Oliver Matheson’s review published on Letterboxd:
As proof that dreams really do come true, that passion projects can be made, and that sometimes a streaming service will give a famous director enough money to make his father's screenplay, Mank succeeds with flying colors. That may sound incredibly cynical, but I'm genuinely impressed that Fincher got this made and mostly touched by his dedication to his father's script. But as an engaging piece of cinema that has anything to offer its audience other than a tribute to a parent or a general awareness of a Citizen Kane co-screenwriter, Mank fails to deliver on the hype and expectation.
To that end, I do appreciate the awareness of Herman J. Mankiewicz. I'd never heard about the man, and Mank has me thinking about him and Orson Welles and Citizen Kane, and for that I'm grateful. I'm just having a hard time thinking about any other aspect of the film that works.
I could, and probably will, rail against every aspect of the film, but the simple problem here is that the script isn't that good. Give Fincher an Aaron Sorkin script or a popular novel and he can create something enjoyable, but Mank seems like it was written by a journalist who had never written a script before but had a talented son. This think its the wittiest thing since sliced bread, but no matter how many times the characters laugh at each other this is no His Girl Friday.
So let's rail baby. There were several moments early on when I felt real excitement, but not one was done justice. I was on board for the black and white cinematography, but once I realized it wasn't going to replicate the films of the 40s as I'd heard I lost site of it, and I don't think it ever added to the story, if anything it distracted Fincher to the point where he forgot to do anything else interested with the camera.

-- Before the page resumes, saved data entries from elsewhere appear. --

First-principles data

[HSE06-D3(BJ)//r2SCAN+rVV10 with a ωB97M-V cluster correction] Si(111) with a monolayer of H (one on each outermost Si atom), etch step (*Si)GeCl3 + H2O(g) → *SiH + GeCl3(OH)(g) (H2O breaking the last Ge-Si back bond), A_cell = 1.15 nm² (remark: r2SCAN+rVV10 missed its lab check on barriers): Ea (from the adsorbed state) = 2.69 eV, transition state energy ETS referenced to the free reactants = 2.47 eV, reverse activation barrier with respect to the adsorbed final state = 2.22 eV
[HSE06-D3(BJ)//r2SCAN+rVV10] silicon (001) with a three-layer germanium overlayer and a clean (2×1) surface, reaction BH3(g) → BH2* + H* (dissociative adsorption) at the two atoms of one dimer (bare Ge and bare Ge), in-plane supercell area 2.36 nm² (remark: r2SCAN+rVV10 missed its lab check on barriers): Ea from the adsorbed state = 0.14 eV, relative energy of the transition state (zero = separated reactants) = -1.28 eV, reverse reaction barrier = 0.14 eV
[RPBE//r2SCAN+rVV10] amorphous SiO2 with 2.1 OSiMe3 and 2.1 OH per nm², etch step (*O)3Si(OH) + HCl(g) → (*O)2SiCl(OH) + *OH (HCl breaking the Si-O back bond), at the Si that starts bonded to O at 1.61, O at 1.61, O at 1.62 and O at 1.65 Å, whose 1.65 Å bond breaks, 1.45 nm² cell (remark: r2SCAN+rVV10 missed its lab check on barriers; one patch of a glass that a learned potential made; one site of one small amorphous model; the reference surface relaxed to a lower form): Ea (from the adsorbed state) = 2.04 eV, transition state energy ETS referenced to the free reactants = 2.35 eV, activation energy of the reverse reaction = 0.23 eV, overall energy barrier (largest rise from any state to a later one) = 2.35 eV
[optB88-vdW//r2SCAN+rVV10] clean (100) surface of TiN, reaction [C6H6N]* + Ru(EtCp)2 → EtCp* + [C6H6N]Ru(EtCp)* (Ru(EtCp)2 = bis(ethylcyclopentadienyl)ruthenium) at a full inhibitor layer of aniline (bound by aniline → C6H6N* + ½ H2; 4.5 per nm²), less one molecule per cell,, in-plane cell area 1.78 nm² (remark: not checked against measurements; a lower path may exist; from a constrained structure, not a true saddle; its electronic state is in doubt): activation barrier relative to the adsorbed state = 5.05 eV
[optB88-vdW//r2SCAN+rVV10] non-crystalline Si3N4 with 4.3 surface NH2 and 4.3 surface NH per square nanometer, reaction N-H* + SiH2(NEt2)2 → N-SiH(NEt2)2* + H2 (SiH2(NEt2)2 = bis(diethylamino)silane), in-plane cell area 2.33 nm² (remark: r2SCAN+rVV10 missed its lab check on barriers; its edge-sharing tetrahedra may be unusually reactive; one patch of a glass that a learned potential made; the slab has a lower form): activation barrier relative to the adsorbed state = 1.59 eV, ΔETS (vs. separated reactants) = 0.47 eV
[RPBE//r2SCAN+rVV10] otherwise clean AlN(11-20), reaction NH2* → NH* + H* (decomposition of an adsorbed fragment; the group's H moves to a surface N atom that is three or more bonds from its site, and its N atom bonds to a surface Al atom that is two bonds from its site) at two bonded surface atoms (Al-NH2 and N-H), A_cell = 1.07 nm² (remark: r2SCAN+rVV10 missed its lab check on barriers): energy barrier = 1.79 eV, reverse barrier height = 0.19 eV
[r2SCAN+rVV10] bare Ru(0001), reaction SiMe3(NHSiMe3) → hmds* + H* (by N-H scission; SiMe3(NHSiMe3) = hexamethyldisilazane), 1.01 nm² cell (remark: this method missed its lab check on barriers): activation barrier relative to the adsorbed state = 0.93 eV, ΔETS (vs. separated reactants) = -0.14 eV
[r2SCAN+rVV10] amorphous HfO2 with 6.7 OH per nm², reaction C5H13O3Si* + H2O → C5H14O3Si + OH* at a full inhibitor layer of trimethoxy(propyl)silane (bound by Si(nPr)(OMe)3 + H* → SiC5H13O2* + CH4O; 2.5 per nm²), 1.19 nm² cell (remark: this method missed its lab check on layers' densities and losses; one patch of a glass that a learned potential made): activation barrier relative to the adsorbed state = 0.88 eV, ΔETS (vs. separated reactants) = 0.15 eV, reaction energy from the separated reactants to the adsorbed products = -0.09 eV, overall energy change of reaction from isolated reactants to isolated products = 0.92 eV, desorption energy of the gaseous by-product = 1.01 eV
[rev-vdW-DF2//r2SCAN+rVV10] Ge(100)-(2×1):H, one H per surface dimer atom, reaction Ge-H* + HfCl4 → Ge-HfCl3* + HCl (ligand exchange on a hydrogen-ended surface), in-plane supercell area 1.28 nm² (remark: not checked against measurements): Ea from the adsorbed state = 1.40 eV, relative energy of the transition state (zero = separated reactants) = 0.94 eV, Eb,rev referenced to the adsorbed products = 0.22 eV, overall activation energy, largest rise from any state to a later one, with desorption included = 1.54 eV
[rev-vdW-DF2//r2SCAN+rVV10] wz-CoO(0001) with 5.7 bridging OH nm⁻², as a model of the native oxide on cobalt, reaction O-H* + Ru(tmm)(CO)3 → O-Ru(CO)3(tmm·H)* (Ru(tmm)(CO)3 = tricarbonyl(trimethylenemethane)ruthenium), in-plane cell area 1.40 nm² (remark: r2SCAN+rVV10 missed its lab check on barriers; the saddle may be that of another motion; this method nearly closes the oxide's gap): activation barrier relative to the adsorbed state = 0.88 eV, ΔETS (vs. separated reactants) = 0.44 eV
[r2SCAN+rVV10] H-covered 4H-SiC(0001), reaction SiH4(g) + H* → SiH3* + H2(g) (exchange with a surface group; the molecule's Si atom gives one of its own H atoms to the leaving group, and takes the surface's) at a surface Si atom, in-plane supercell area 0.98 nm² (remark: not checked against measurements; the saddle covers only part of the step): Ea from the adsorbed state = 2.37 eV, relative energy of the transition state (zero = separated reactants) = 2.24 eV, Eb,rev referenced to the adsorbed products = 0.44 eV, overall activation energy, largest rise from any state to a later one, with desorption included = 2.37 eV
[ωB97M-V//r2SCAN+rVV10] WO3(001) (monoclinic phase, bare surface), etch step CH3Cl(g) → CH3 (on 1 O) + Cl (on 1 W) (CH3Cl breaking its C-Cl bond), 1.08 nm² slab cell (remark: not checked against measurements): Ea from the adsorbed state = 1.95 eV, apparent activation barrier relative to the separated reactants = 1.26 eV, Ea,rev = 1.46 eV, overall barrier (largest rise from any state to a later one) = 1.95 eV
[RPBE//r2SCAN+rVV10] hydroxylated α-Al2O3(0001), with 15.3 bridging OH per nm², reaction O-SiMe3* + NH3 → O-H* + SiMe3(NH2) (inhibitor's displacement; following O-H* + SiMe3(NMe2) → O-SiMe3* + HNMe2; the grafted Si is bonded to one O of the surface), 1.37 nm² cell (remark: not checked against measurements): Ea from the adsorbed state = 2.15 eV, relative energy of the transition state (zero = separated reactants) = 2.08 eV, Eb,rev referenced to the adsorbed products = 2.40 eV
[HSE06-D3(BJ)//r2SCAN+rVV10] clean Ge0.875Sn0.125(001)-(2×1) strained to Ge (−1.9%), reaction PH3(g) → PH2* + H* (dissociative adsorption) at the two atoms of one dimer (bare Ge and bare Ge), in-plane supercell area 2.56 nm² (remark: r2SCAN+rVV10 missed its lab check on barriers; one random arrangement of the alloy): Ea from the adsorbed state = 0.99 eV, relative energy of the transition state (zero = separated reactants) = -0.12 eV, reverse reaction barrier = 1.44 eV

Calculated properties

r2SCAN+U run on Ba3Fe2O6 (I4/mmm) finished: maximum local magnetic moment = 3.72 μB, spontaneous magnetization = 0.00 T, energy of the lowest non-ferromagnetic order relative to the ferromagnetic state = -168 meV per magnetic atom
r2SCAN+U run on Cu3SrGe4O12 (Im-3, No. 204) finished: maximum local magnetic moment = 0.71 μB, spontaneous magnetization = 0.18 T, energy of the lowest non-ferromagnetic order relative to the ferromagnetic state = 1 meV per magnetic atom
r2SCAN meta-GGA run on AlPu2Si2 (Immm, No. 71) (remark: the magnetic order is undecided) finished: maximum local magnetic moment = 4.90 μB, spontaneous magnetization = 1.24 T, magnitude of the spin polarisation of the Fermi-level density of states = 44 %
r2SCAN meta-GGA run on VHfO4 (P2/c, No. 13) (remark: the magnetic order is undecided) finished: maximum local magnetic moment = 0.76 μB, spontaneous magnetization = 0.00 T, energy of the lowest non-ferromagnetic order relative to the ferromagnetic state = -1 meV per magnetic atom
r2SCAN meta-GGA run on Ho4BS3 (R-3m, No. 166) (remark: 4f moments left out; the magnetic order is undecided) finished: maximum local magnetic moment = 0.35 μB, spontaneous magnetization = 0.04 T, magnitude of the spin polarisation of the Fermi-level density of states = 34 %, energy of the lowest non-ferromagnetic order relative to the ferromagnetic state = 0.0 meV per magnetic atom
r2SCAN+U run on Ni2AuTeO6 (P1) finished: maximum local magnetic moment = 1.69 μB, spontaneous magnetization = 0.00 T, energy of the lowest non-ferromagnetic order relative to the ferromagnetic state = -21 meV per magnetic atom
r2SCAN meta-GGA run on R-phase bismuth iron oxide finished: maximum local magnetic moment = 3.75 μB, spontaneous magnetization = 0.00 T, energy of the lowest non-ferromagnetic order relative to the ferromagnetic state = -280 meV per magnetic atom [expt.: ordered moment 3.9 μB (for Fe, give or take 0.2, including the spin that spreads onto neighbouring oxygen, at 5 K, by inelastic neutron scattering, on a single crystal); BiFeO3 (R3c): saturation magnetisation 0.01488 T (film, 298 K, weak ferromagnetism, maximum field 2387 kA/m)]
r2SCAN+rVV10 run on Ba4KO5 (I4/m, No. 87) (remark: the magnetic order is undecided) finished: maximum local magnetic moment = 0.30 μB, spontaneous magnetization = 0.06 T, magnitude of the spin polarisation of the Fermi-level density of states = 100 %, energy of the lowest non-ferromagnetic order relative to the ferromagnetic state = 1 meV per magnetic atom
r2SCAN+U+rVV10 run on LiMo2O4 (Imma) finished: maximum local magnetic moment = 1.66 μB, spontaneous magnetization = 0.00 T, energy of the lowest non-ferromagnetic order relative to the ferromagnetic state = -116 meV per magnetic atom
r2SCAN meta-GGA run on Ru2Ra3O9 (R-3c, No. 167) finished: maximum local magnetic moment = 0.94 μB, spontaneous magnetization = 0.22 T, energy of the lowest non-ferromagnetic order relative to the ferromagnetic state = 10 meV per magnetic atom
r2SCAN meta-GGA run on Ba5Pa3O12 (P-62m) (remark: the magnetic order is undecided) finished: maximum local magnetic moment = 0.24 μB, spontaneous magnetization = 0.03 T, magnitude of the spin polarisation of the Fermi-level density of states = 100 %, energy of the lowest non-ferromagnetic order relative to the ferromagnetic state = 0.0 meV per magnetic atom
r2SCAN meta-GGA run on Mn3Nd2Sb4S12 (P-1, No. 2) (remark: 4f moments left out) finished: maximum local magnetic moment = 4.25 μB, spontaneous magnetization = 0.00 T, energy of the lowest non-ferromagnetic order relative to the ferromagnetic state = -38 meV per magnetic atom
r2SCAN meta-GGA run on BiMnO3 (Pnma) finished: maximum local magnetic moment = 3.43 μB, spontaneous magnetization = 0.79 T, magnitude of the spin polarisation of the Fermi-level density of states = 100 %, energy of the lowest non-ferromagnetic order relative to the ferromagnetic state = 26 meV per magnetic atom [expt.: BiMnO3 (monoclinic perovskite, C2): ordered moment 3.2 μB (for Mn, 20 K, neutron powder diffraction); BiMnO3 (phase not stated): saturation moment per atom 0.72 μB (polycrystal, bulk)]
r2SCAN+U run on pyrophanite (manganese metatitanate) finished: maximum local magnetic moment = 4.16 μB, spontaneous magnetization = 0.00 T, energy of the lowest non-ferromagnetic order relative to the ferromagnetic state = -29 meV per magnetic atom [expt.: ordered moment 4.55 μB (trigonal, for Mn, 4.2 K)]
r2SCAN meta-GGA run on KBa12Ag5 (Immm) (remark: the magnetic order is undecided) finished: maximum local magnetic moment = 0.03 μB, spontaneous magnetization = 0.02 T, magnitude of the spin polarisation of the Fermi-level density of states = 3 %
r2SCAN meta-GGA run on CaGd4ON4 (I4/m) finished: maximum local magnetic moment = 6.91 μB, spontaneous magnetization = 2.15 T, energy of the lowest non-ferromagnetic order relative to the ferromagnetic state = 2 meV per magnetic atom
r2SCAN meta-GGA run on IrCa3NaO6 (R-3c, No. 167) finished: maximum local magnetic moment = 0.80 μB, spontaneous magnetization = 0.00 T
r2SCAN meta-GGA run on Fe3ScSi2 (Pmmn, No. 59) finished: maximum local magnetic moment = 2.77 μB, spontaneous magnetization = 0.75 T, magnitude of the spin polarisation of the Fermi-level density of states = 4 %
r2SCAN meta-GGA run on AlEuLaO4 (I4mm, No. 107) finished: maximum local magnetic moment = 6.61 μB, spontaneous magnetization = 0.00 T, energy of the lowest non-ferromagnetic order relative to the ferromagnetic state = -7 meV per magnetic atom
r2SCAN meta-GGA run on Sc2Y (R-3m, No. 166) finished: maximum local magnetic moment = 0.38 μB, spontaneous magnetization = 0.00 T, magnitude of the spin polarisation of the Fermi-level density of states = 0.00 %, energy of the lowest non-ferromagnetic order relative to the ferromagnetic state = -26 meV per magnetic atom
r2SCAN meta-GGA run on Ga2NiZr6 (P-62m, No. 189) finished: maximum local magnetic moment = 0.06 μB, spontaneous magnetization = 0.06 T, magnitude of the spin polarisation of the Fermi-level density of states = 22 %
r2SCAN meta-GGA run on distorted infinite-layer FeCaO2 finished: maximum local magnetic moment = 3.23 μB, spontaneous magnetization = 0.00 T, energy of the lowest non-ferromagnetic order relative to the ferromagnetic state = -102 meV per magnetic atom
r2SCAN meta-GGA run on Gd4AsSe3 (R-3m, No. 166) finished: maximum local magnetic moment = 7.07 μB, spontaneous magnetization = 0.00 T, magnitude of the spin polarisation of the Fermi-level density of states = 0.00 %, energy of the lowest non-ferromagnetic order relative to the ferromagnetic state = -38 meV per magnetic atom
HSE06 hybrid DFT run on monoclinic nickel tungsten oxide finished: maximum local magnetic moment = 1.72 μB, spontaneous magnetization = 0.00 T, energy of the lowest non-ferromagnetic order relative to the ferromagnetic state = -8 meV per magnetic atom [expt.: ordered moment 2.25 μB (single crystal, for Ni, single-crystal neutron diffraction)]
r2SCAN meta-GGA run on VCo4Ga3 (I4/mmm) (remark: the magnetic order is undecided) finished: maximum local magnetic moment = 1.05 μB, spontaneous magnetization = 0.00 T, magnitude of the spin polarisation of the Fermi-level density of states = 0.00 %, energy of the lowest non-ferromagnetic order relative to the ferromagnetic state = -3 meV per magnetic atom
r2SCAN meta-GGA run on Ni5ErH6 (P3m1, No. 156) (remark: 4f moments left out; the magnetic order is undecided) finished: maximum local magnetic moment = 0.22 μB, spontaneous magnetization = 0.09 T, magnitude of the spin polarisation of the Fermi-level density of states = 2 %, energy of the lowest non-ferromagnetic order relative to the ferromagnetic state = 1 meV per magnetic atom
r2SCAN+rVV10 run on Al8Fe3 (C2/c, No. 15) finished: maximum local magnetic moment = 1.13 μB, spontaneous magnetization = 0.00 T, magnitude of the spin polarisation of the Fermi-level density of states = 0.00 %, energy of the lowest non-ferromagnetic order relative to the ferromagnetic state = -26 meV per magnetic atom
r2SCAN meta-GGA run on Pd8Co3 (C2/m, No. 12) finished: maximum local magnetic moment = 2.29 μB, spontaneous magnetization = 0.68 T, magnitude of the spin polarisation of the Fermi-level density of states = 65 %, energy of the lowest non-ferromagnetic order relative to the ferromagnetic state = 25 meV per magnetic atom
r2SCAN meta-GGA run on Cu6Fe2SnS8 (P-4m2) finished: maximum local magnetic moment = 3.14 μB, spontaneous magnetization = 0.00 T, energy of the lowest non-ferromagnetic order relative to the ferromagnetic state = -215 meV per magnetic atom
r2SCAN+U run on β-copper(II) orthovanadate finished: maximum local magnetic moment = 0.71 μB, spontaneous magnetization = 0.00 T, energy of the lowest non-ferromagnetic order relative to the ferromagnetic state = -8 meV per magnetic atom
r2SCAN+rVV10 run on Bi3Ca6O (Cmc21, No. 36) (remark: the magnetic order is undecided) finished: maximum local magnetic moment = 0.03 μB, spontaneous magnetization = 0.02 T, magnitude of the spin polarisation of the Fermi-level density of states = 13 %
r2SCAN meta-GGA run on Sc2Fe2S5 (Cmc21, No. 36) finished: maximum local magnetic moment = 3.34 μB, spontaneous magnetization = 0.00 T, energy of the lowest non-ferromagnetic order relative to the ferromagnetic state = -36 meV per magnetic atom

The score excited me, because at least that aspect of the film felt reminiscent of the golden age of Hollywood, but there were about 20 minutes left in the film when I thought to myself, does this film even have a score? Again, adding nothing to the film. And the same goes for the production design. Early on we follow a young Charley Lederer (one of the writers of His Girl Friday!) onto the Paramount Lot, and I was excited to see a representation of the old Hollywood studios, and yet again never done justice. The film is all interiors, nothing but offices and bedrooms. There just weren't any aspects of the film that impressed me, to include the acting. When the sound design is the best part of your film, you've got a problem.
I'm seeing the word "scathing" getting tossed around a bit, but this isn't scathing, it's tame. Last year's Judy took a more scathing look at Hollywood figures like LB Mayer than Mank ever dares to. I was promised a look at the fight over ownership of Citizen Kane, but this is just a movie about someone writing Citizen Kane, and that's not particularly exciting. But if it's going to be about the creation process, at least paint us a damning picture of the man that inspired Charles Foster Kane, and his use and abuse of power in America. Instead, all Fincher did by trying to be political was use Mankiewicz, unwittingly or not, as a picture of everything that is obnoxious about wealthy people advocating for socialism while indulging in high society and accepting paychecks from the very people they scorn.
Mank is all impressions and name-dropping. Instead of using history as an inspiration it leans on it like a crutch, spouting out names facts and events like an uninspired grade school report card. David Fincher should be very proud that he made his dad's movie, but that doesn't mean you have to watch it.
If you're looking for Hollywood insight, I recommend The Bad and the Beautiful! Not perfect, but at least that felt like it had a point.